Your browser is not optimized for viewing this website.

More information »

Rainbow Lifelong Learning Institute, Boston

Our Classes

What Makes Sondheim Great Act II (Act I not required)


with Gail Leondar-Wright

Calendar Sep 6, 2022 at 10:30 am, runs for 5 weeks


This course will take place on Tuesdays at 10:30 AM for five weeks (9/6/22 - 10/4/22).  This course will be on Zoom.

Course Description:

The late Stephen Sondheim is commonly thought to be the most important musical theater composer and lyricist of the past fifty years, and the single most influential force in bringing the Broadway musical into the modern era. What makes him great?  

In this class, we will unpack some of Sondheim’s innovative musicals: West Side Story, Into the Woods, A Little Night Music, Merrily We Roll Along, and Pacific Overtures, trying to chip away at the genius behind his work.

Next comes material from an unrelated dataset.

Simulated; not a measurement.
{"material": "Pca2₁ HfO₂(100) on Cmcm MgTi₂O₅(110)", "family": "junctions of semiconductors and insulators", "design": {"substrate": "MgTi2O5", "film": "HfO2 Pca2_1", "fit": 1}, "method": "One abrupt interface between two stoichiometric slabs in vacuum, at 0 K, with the film strained to the substrate. Indices are on the axes of each space group's standard setting. Each crystal was relaxed beforehand in r²SCAN+rVV10 in VASP. The learned potential PET-MAD ranked its faces and endings, and with D3 chose the arrangement, and but for magnetic metals and some other magnets set the film's thinning and inner displacements and each slab's far face, which DFT holds as they are. r²SCAN+rVV10 in our DFT code (PAW, 480 eV, dipole correction) relaxed up to 6 Å on each side of the interface, and the same atoms of each slab alone, for up to three pairs of endings. The values are those of the pair with the highest work of separation less the cost of its two cuts, which is the potential's less what the bare slabs gain in DFT. Band edges are those of the unstrained bulk crystals in HSE06, plus any spin–orbit shift from r²SCAN in VASP, lined up by the atoms' potentials in each slab's middle, and followed to the interface along any field there.", "check_against_measurements": {"summary": "The valence offsets were compared with published measurements on 103 pairs, whatever face was measured, and the conduction offsets on 40, many of them derived from measured gaps. They were 0.91 and 0.93 eV off (root mean square). Half of the valence offsets were within 0.38 eV, but 19 missed by over 1 eV, and the worst by 3.9 eV. Sorted afterwards, those with a face that is said to be made neutral by a partly filled plane, or with a warning of a field, did no better than predicting no change, and those with a gap of over 6 eV were about 1.2 eV off. The work and the dipole are unchecked. About a fifth of the library was added after this comparison: most of its magnets, ordered alloys and semimetals, every crystal of over 24 atoms, and those with Pr, Nd or a noble gas.", "properties": {"valence offset": {"bar": "missed, with a mean error in a change of 0.92 eV, against a bar of 0.35 and 1.76 for predicting no change", "least_change_taken_as_resolved": "0.95 eV"}, "conduction offset": {"bar": "missed, with a mean error in a change of 0.70 eV, against a bar of 0.35 and 1.42 for predicting no change", "least_change_taken_as_resolved": "0.95 eV"}}}, "known_limit": "Our DFT code often warns that a k-mesh, which is shifted off Γ, lacks the crystal's symmetry. For 107 bulk crystals with that warning, the HSE06 gaps were within 0.1 eV of VASP's. Its effect on the slabs is untested.", "warnings": ["Nothing tests how far the two crystals would react in time, or whether this interface could be grown. Other faces, endings or oxygen contents can give very different values."], "caution": "Some of these results are doubtful; see the notes after them.", "substrate": {"formula": "MgTi2O5", "space_group": "Cmcm", "lattice_lengths_A": [3.732, 9.705, 9.969], "face": "(110)", "cells_in_the_ending": 1, "outer_planes_before_relaxing": "O₂, MgTi₂O at 0.5 Å, O₂ at 0.9 Å, O₂ at 1.3 Å", "on_the_relaxed_bare_face": "each element's outermost atom lies at a depth of 0.0 Å for O, 0.4 Å for Mg and 0.7 Å for Ti", "hse06_gap_eV": 4.45, "r2scan_rvv10_gap_without_spin_orbit_coupling_eV": 3.23, "spin_orbit_coupling_included": false, "bare_ionisation_energy_eV": 7.73, "bare_electron_affinity_eV": 3.28}, "film": {"formula": "HfO2", "space_group": "Pca2_1", "lattice_lengths_A": [5.223, 5.015, 5.037], "face": "(100)", "cells_in_the_ending": 1, "outer_planes_before_relaxing": "O, O at 0.5 Å, Hf at 1.1 Å, Hf at 1.4 Å (the cut goes through a plane of O₂, and leaves it partly filled, with O)", "on_the_relaxed_bare_face": "each element's outermost atom lies at a depth of 0.0 Å for O and 0.9 Å for Hf", "note": "The lattice lengths are the unstrained crystal's, and the bare levels the strained film's.", "hse06_gap_eV": 6.04, "r2scan_rvv10_gap_without_spin_orbit_coupling_eV": 4.95, "spin_orbit_coupling_included": true, "bare_ionisation_energy_eV": 8.85, "bare_electron_affinity_eV": 2.8}, "fit": "2 cells of HfO₂(100) on 1 of MgTi₂O₅(110), with [001] along [1-10], in 51.8 Å² and 180 atoms; the film is strained by +3.2% and −0.6% in the plane and −0.5% along its normal", "values": {"valence_offset_eV": 0.02, "conduction_offset_eV": 1.61, "work_of_separation_J_per_m2": 1.58, "shortest_distance_across_A": 1.88, "interface_dipole_eV": 1.13, "alignment": "between types I and II, as the two valence edges are nearly level"}, "standard_errors": {}, "definitions": {"valence_offset_eV": "The film's valence edge less the substrate's.", "conduction_offset_eV": "The film's conduction edge less the substrate's.", "work_of_separation_J_per_m2": "The energy to part the interface into two relaxed slabs, with the film still strained.", "shortest_distance_across_A": "The shortest distance between an atom of the substrate and one of the film.", "interface_dipole_eV": "How far joining raises the film's levels against the substrate's, from where a common vacuum level puts them."}, "search": ["the learned potential PET-MAD, with D3's dispersion, relaxed 32 placings, and has a work of separation of 1.57 J/m² for this one", "MgTi₂O₅ ends, before relaxing and in one cell of its face, in O₂, MgTi₂O at 0.5 Å, O₂ at 0.9 Å, O₂ at 1.3 Å", "HfO₂ ends, before relaxing and in one cell of its face, in O, O at 0.5 Å, Hf at 1.1 Å, Hf at 1.4 Å (the cut goes through a plane of O₂, and leaves it partly filled, with O)"], "other_endings": [], "bonding": "shortest distance across 1.88 Å (O–Ti, the film's atom first); contacts within 1.17 times their covalent radii and 0.7 Å of both atoms' shortest: O–Ti 3.9 per nm² at 1.88–1.91 Å, O–Mg 1.9 per nm² at 2.07 Å, Hf–O 7.7 per nm² at 2.17–2.45 Å", "structure": {"cell_A": [[5.199, 0.0, 0.0], [0.0, 9.969, 0.0], [0.0, 0.0, 51.84]], "symbols": "O O O Mg Ti Ti O O O O Ti Ti Mg O O O O O O Mg Ti Ti O O O O Ti Ti Mg O O O O O O Mg Ti Ti O O O O Ti Ti Mg O O O O O O Mg Ti Ti O O O O Ti Ti Mg O O O O O O Mg Ti Ti O O O O Ti Ti Mg O O O O O O Mg Ti Ti O O O O Ti Ti Mg O O O O O Hf Hf O O O O Hf Hf O O O O Hf Hf O O O O Hf Hf O O O O Hf Hf O O O O Hf Hf O O O O Hf Hf O O O O Hf Hf O O O O Hf Hf O O O O Hf Hf O O O O Hf Hf O O O O Hf Hf O O O O Hf Hf O O O O Hf Hf O O", "substrate_atoms": 96, "positions_from_the_learned_potential_A": [[4.05, 9.41, 6.75], [4.04, 5.54, 6.75], [4.89, 2.49, 6.97], [4.97, 7.48, 7.15], [0.21, 4.3, 7.43], [0.21, 0.69, 7.43], [1.19, 8.85, 7.41], [1.19, 6.1, 7.4], [1.95, 1.11, 7.95], [1.95, 3.88, 7.95], [2.77, 5.63, 8.13], [2.77, 9.32, 8.13], [3.24, 2.49, 8.48], [3.5, 7.48, 8.53], [4.42, 0.7, 8.94], [4.42, 4.29, 8.94], [2.53, 9.38, 10.16], [2.53, 5.58, 10.16], [3.37, 2.49, 10.53], [3.56, 7.48, 10.55], [4.14, 4.32, 10.86], [4.14, 0.66, 10.86], [4.94, 8.84, 11.1], [4.94, 6.11, 11.1], [0.56, 1.13, 11.5], [0.56, 3.86, 11.5], [1.36, 5.65, 11.73], [1.36, 9.3, 11.73], [1.94, 2.49, 11.95], [2.13, 7.48, 12.03], [3.0, 0.62, 12.36], [3.0, 4.36, 12.36], [1.18, 9.35, 13.66], [1.18, 5.61, 13.66], [2.04, 2.49, 13.99], [2.24, 7.48, 14.07], [2.81, 4.32, 14.29], [2.81, 0.67, 14.29], [3.59, 8.84, 14.59], [3.59, 6.12, 14.59], [4.44, 1.13, 14.91], [4.44, 3.85, 14.91], [0.03, 5.65, 15.21], [0.03, 9.3, 15.21], [0.6, 2.49, 15.44], [0.79, 7.48, 15.51], [1.66, 0.62, 15.84], [1.66, 4.36, 15.84], [5.04, 9.35, 17.14], [5.04, 5.61, 17.14], [0.7, 2.49, 17.47], [0.9, 7.48, 17.55], [1.47, 4.32, 17.77], [1.47, 0.67, 17.77], [2.25, 8.84, 18.07], [2.25, 6.12, 18.07], [3.1, 1.13, 18.4], [3.1, 3.85, 18.4], [3.89, 5.65, 18.7], [3.89, 9.3, 18.7], [4.46, 2.49, 18.92], [4.65, 7.48, 18.99], [0.32, 0.62, 19.33], [0.32, 4.36, 19.33], [3.7, 9.35, 20.62], [3.7, 5.61, 20.62], [4.56, 2.49, 20.96], [4.76, 7.48, 21.03], [0.15, 4.3, 21.26], [0.12, 0.68, 21.27], [0.9, 8.85, 21.57], [0.93, 6.11, 21.54], [1.76, 1.14, 21.87], [1.78, 3.85, 21.86], [2.55, 5.65, 22.15], [2.54, 9.32, 22.17], [3.13, 2.5, 22.41], [3.29, 7.46, 22.5], [4.17, 0.67, 22.81], [4.22, 4.34, 22.8], [2.36, 9.42, 24.06], [2.34, 5.43, 24.09], [3.22, 2.59, 24.47], [3.47, 7.49, 24.54], [3.94, 4.42, 24.73], [3.97, 0.66, 24.77], [4.74, 8.9, 25.0], [4.89, 6.09, 24.72], [0.42, 1.19, 25.27], [0.27, 3.8, 25.77], [1.21, 5.76, 25.66], [1.23, 9.35, 25.6], [1.81, 2.5, 25.79], [1.78, 7.5, 25.73], [2.78, 0.54, 26.32], [3.11, 4.92, 26.44], [3.72, 4.9, 45.09], [0.95, 2.36, 44.91], [2.38, 1.09, 44.2], [4.91, 3.66, 43.99], [3.33, 2.58, 43.31], [1.13, 9.91, 43.12], [3.7, 9.95, 42.51], [0.64, 2.61, 42.2], [2.32, 3.72, 41.61], [4.87, 1.11, 41.26], [3.11, 2.1, 40.7], [1.02, 4.73, 40.32], [3.6, 4.72, 39.96], [0.46, 2.07, 39.51], [2.3, 1.08, 38.98], [4.9, 3.75, 38.63], [3.07, 2.74, 38.1], [1.01, 0.11, 37.6], [3.61, 0.11, 37.42], [0.47, 2.74, 36.92], [2.3, 3.75, 36.38], [4.9, 1.08, 36.03], [3.05, 2.07, 35.51], [1.0, 4.71, 35.0], [3.6, 4.71, 34.82], [0.46, 2.07, 34.31], [2.3, 1.08, 33.78], [4.9, 3.75, 33.43], [3.07, 2.74, 32.9], [1.06, 0.06, 32.48], [3.63, 0.11, 32.1], [0.44, 2.78, 31.62], [2.3, 3.74, 31.18], [4.71, 1.22, 30.76], [2.98, 2.19, 30.14], [1.34, 4.95, 29.93], [3.89, 4.87, 29.32], [0.34, 2.24, 28.69], [2.07, 1.07, 28.41], [4.58, 3.77, 27.76], [2.88, 2.7, 27.53], [0.81, 9.58, 27.46], [3.72, 9.88, 45.09], [0.95, 7.34, 44.91], [2.38, 6.08, 44.2], [4.91, 8.64, 43.99], [3.33, 7.56, 43.31], [1.13, 4.93, 43.12], [3.7, 4.96, 42.51], [0.64, 7.59, 42.2], [2.32, 8.7, 41.61], [4.87, 6.1, 41.26], [3.11, 7.08, 40.7], [1.02, 9.72, 40.32], [3.6, 9.71, 39.96], [0.46, 7.06, 39.51], [2.3, 6.07, 38.98], [4.9, 8.74, 38.63], [3.07, 7.73, 38.1], [1.01, 5.09, 37.6], [3.61, 5.09, 37.42], [0.47, 7.73, 36.92], [2.3, 8.73, 36.38], [4.9, 6.07, 36.03], [3.05, 7.06, 35.51], [1.0, 9.69, 35.0], [3.6, 9.69, 34.82], [0.46, 7.06, 34.31], [2.3, 6.07, 33.78], [4.9, 8.74, 33.43], [3.07, 7.73, 32.9], [1.04, 5.04, 32.47], [3.66, 5.09, 32.11], [0.56, 7.65, 31.83], [2.2, 8.69, 31.13], [5.07, 6.02, 30.84], [3.59, 7.34, 30.17], [0.91, 0.0, 29.97], [3.46, 9.83, 29.4], [1.11, 7.42, 29.43], [2.46, 6.15, 28.49], [4.8, 8.51, 28.64], [3.67, 7.43, 27.54], [0.77, 5.54, 27.47]], "relaxed_positions_A": [[4.05, 9.41, 6.75], [4.04, 5.54, 6.75], [4.89, 2.49, 6.97], [4.97, 7.48, 7.15], [0.21, 4.3, 7.43], [0.21, 0.69, 7.43], [1.19, 8.85, 7.41], [1.19, 6.1, 7.4], [1.95, 1.11, 7.95], [1.95, 3.88, 7.95], [2.77, 5.63, 8.13], [2.77, 9.32, 8.13], [3.24, 2.49, 8.48], [3.5, 7.48, 8.53], [4.42, 0.7, 8.94], [4.42, 4.29, 8.94], [2.53, 9.38, 10.16], [2.53, 5.58, 10.16], [3.37, 2.49, 10.53], [3.56, 7.48, 10.55], [4.14, 4.32, 10.86], [4.14, 0.66, 10.86], [4.94, 8.84, 11.1], [4.94, 6.11, 11.1], [0.56, 1.13, 11.5], [0.56, 3.86, 11.5], [1.36, 5.65, 11.73], [1.36, 9.3, 11.73], [1.94, 2.49, 11.95], [2.13, 7.48, 12.03], [3.0, 0.62, 12.36], [3.0, 4.36, 12.36], [1.18, 9.35, 13.66], [1.18, 5.61, 13.66], [2.04, 2.49, 13.99], [2.24, 7.48, 14.07], [2.81, 4.32, 14.29], [2.81, 0.67, 14.29], [3.59, 8.84, 14.59], [3.59, 6.12, 14.59], [4.44, 1.13, 14.91], [4.44, 3.85, 14.91], [0.03, 5.65, 15.21], [0.03, 9.3, 15.21], [0.6, 2.49, 15.44], [0.79, 7.48, 15.51], [1.66, 0.62, 15.84], [1.66, 4.36, 15.84], [5.04, 9.35, 17.14], [5.04, 5.61, 17.14], [0.7, 2.49, 17.47], [0.9, 7.48, 17.55], [1.47, 4.32, 17.77], [1.47, 0.67, 17.77], [2.25, 8.84, 18.07], [2.25, 6.12, 18.07], [3.1, 1.13, 18.4], [3.1, 3.85, 18.4], [3.89, 5.65, 18.7], [3.89, 9.3, 18.7], [4.46, 2.49, 18.92], [4.65, 7.48, 18.99], [0.32, 0.62, 19.33], [0.32, 4.36, 19.33], [3.7, 9.35, 20.62], [3.7, 5.61, 20.62], [4.56, 2.49, 20.96], [4.76, 7.48, 21.03], [0.14, 4.3, 21.25], [0.12, 0.68, 21.26], [0.91, 8.85, 21.56], [0.93, 6.11, 21.54], [1.76, 1.14, 21.87], [1.78, 3.85, 21.86], [2.55, 5.65, 22.15], [2.53, 9.32, 22.17], [3.13, 2.5, 22.41], [3.28, 7.46, 22.5], [4.17, 0.67, 22.81], [4.22, 4.34, 22.81], [2.36, 9.41, 24.06], [2.35, 5.44, 24.1], [3.22, 2.59, 24.48], [3.46, 7.49, 24.54], [3.93, 4.42, 24.73], [3.97, 0.66, 24.77], [4.75, 8.89, 24.99], [4.88, 6.09, 24.73], [0.41, 1.19, 25.29], [0.27, 3.79, 25.76], [1.2, 5.76, 25.65], [1.22, 9.34, 25.61], [1.8, 2.49, 25.79], [1.79, 7.5, 25.76], [2.78, 0.55, 26.32], [3.12, 4.91, 26.45], [3.75, 4.89, 45.07], [0.98, 2.35, 44.9], [2.42, 1.09, 44.18], [4.95, 3.65, 43.97], [3.36, 2.57, 43.29], [1.17, 9.91, 43.1], [3.74, 9.94, 42.49], [0.67, 2.6, 42.18], [2.36, 3.72, 41.6], [4.91, 1.11, 41.24], [3.15, 2.1, 40.68], [1.05, 4.73, 40.3], [3.63, 4.72, 39.94], [0.49, 2.07, 39.49], [2.34, 1.08, 38.97], [4.94, 3.75, 38.62], [3.11, 2.74, 38.08], [1.05, 0.11, 37.58], [3.65, 0.11, 37.4], [0.51, 2.74, 36.9], [2.34, 3.75, 36.37], [4.94, 1.08, 36.02], [3.09, 2.07, 35.49], [1.04, 4.71, 34.99], [3.64, 4.71, 34.8], [0.49, 2.07, 34.29], [2.34, 1.08, 33.77], [4.94, 3.75, 33.42], [3.11, 2.74, 32.88], [1.1, 0.05, 32.47], [3.67, 0.11, 32.08], [0.46, 2.78, 31.6], [2.33, 3.74, 31.17], [4.73, 1.24, 30.73], [2.97, 2.17, 30.14], [1.36, 4.94, 29.92], [3.91, 4.85, 29.33], [0.32, 2.21, 28.69], [2.07, 1.06, 28.4], [4.59, 3.75, 27.75], [2.87, 2.7, 27.55], [0.81, 9.56, 27.46], [3.75, 9.88, 45.07], [0.98, 7.34, 44.9], [2.42, 6.08, 44.18], [4.95, 8.64, 43.97], [3.36, 7.56, 43.29], [1.17, 4.93, 43.1], [3.74, 4.96, 42.49], [0.67, 7.59, 42.18], [2.36, 8.7, 41.6], [4.91, 6.09, 41.24], [3.15, 7.08, 40.68], [1.05, 9.71, 40.3], [3.63, 9.7, 39.94], [0.49, 7.06, 39.49], [2.34, 6.07, 38.97], [4.94, 8.73, 38.62], [3.11, 7.72, 38.08], [1.05, 5.09, 37.58], [3.65, 5.09, 37.4], [0.51, 7.72, 36.9], [2.34, 8.73, 36.37], [4.94, 6.07, 36.02], [3.09, 7.05, 35.49], [1.04, 9.69, 34.99], [3.64, 9.69, 34.8], [0.49, 7.06, 34.29], [2.34, 6.07, 33.77], [4.94, 8.73, 33.42], [3.11, 7.72, 32.88], [1.06, 5.05, 32.45], [3.69, 5.09, 32.1], [0.59, 7.66, 31.81], [2.23, 8.7, 31.11], [5.1, 6.02, 30.83], [3.61, 7.32, 30.17], [0.91, -0.01, 29.97], [3.46, 9.82, 29.39], [1.13, 7.4, 29.41], [2.48, 6.14, 28.47], [4.81, 8.5, 28.65], [3.7, 7.41, 27.53], [0.78, 5.53, 27.47]], "largest_force_eV_per_A": 0.015}, "notes_on_the_results": {"warnings": ["HfO₂'s bare levels, and so the dipole, are those of its partly filled plane, and may be far from a real surface's. So may the line-up, where the crystals hardly bond."]}, "run_times": ["structure search with the learned potential PET-MAD and D3 (180 atoms): 444 s on 16 vCPUs (Intel Xeon).", "r²SCAN+rVV10 potentials and edges of a bulk crystal in our DFT code, 2 runs (12 to 16 atoms): 10 to 15 s each on 16 vCPUs (Intel Xeon).", "HSE06 band edges of a bulk crystal in our DFT code, 2 runs (12 to 16 atoms): 11 to 21 s each on 16 vCPUs (AMD EPYC, Intel Xeon).", "r²SCAN+rVV10 relaxation of a slab in our DFT code, 3 runs (84 to 180 atoms): 61 to 1,019 s each on 16 vCPUs (AMD EPYC).", "r²SCAN+rVV10 single point of a slab in our DFT code, 3 runs (84 to 180 atoms): 35 to 208 s each on 16 vCPUs (AMD EPYC, Intel Xeon)."]}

Sessions will be lively, with lots of video, visuals and conversation.

Course Leader:

Gail Leondar-Wright, now retired, spends her time studying and teaching about the works of Stephen Sondheim.  She facilitates the online national “Sondheim Study Group,” and gives periodic webinars comparing the works of Sondheim to those of other composers and lyricists.  She has taught about Sondheim at OLLI programs at UMass Boston and Tufts as well as at Lasell Village.  She has conducted two brown bag presentations and taught Act I of this course for the Rainbow Lifetime Learning Institute.  Gail has a Masters in Performance Studies from NYU and a BA in Drama from UC Berkeley.

Will run

Re-Visions: Film into Film, Novel into Film


with Linda Dittmar

Calendar Sep 7, 2022 at 10:30 am, runs for 11 weeks


This course will take place on Wednesdays at 10:30 AM for ten weeks (9/7/22 - 11/16/22) no class on 10/5/22.  This course will be on Zoom.

Course Description:

This course explores the literary and cinematic rendition of stories about the yearnings and constraints that infused (pre-Stonewall) and continue to affect gay and lesbian lives as they were imagined and re-imagined by their story tellers and by us, their audience, today. Inevitably, such feelings occur within the socially constructed and historically defined contexts of gender, race, and social class norms, at once forbidden, questioned, and resisted. As paired adaptations from one work to the next, our novels and films will invite comparative discussion of ways the norms, expectations, and fluidities of the GLBTQ experience were depicted, including their self-defined “male” and “female” positions.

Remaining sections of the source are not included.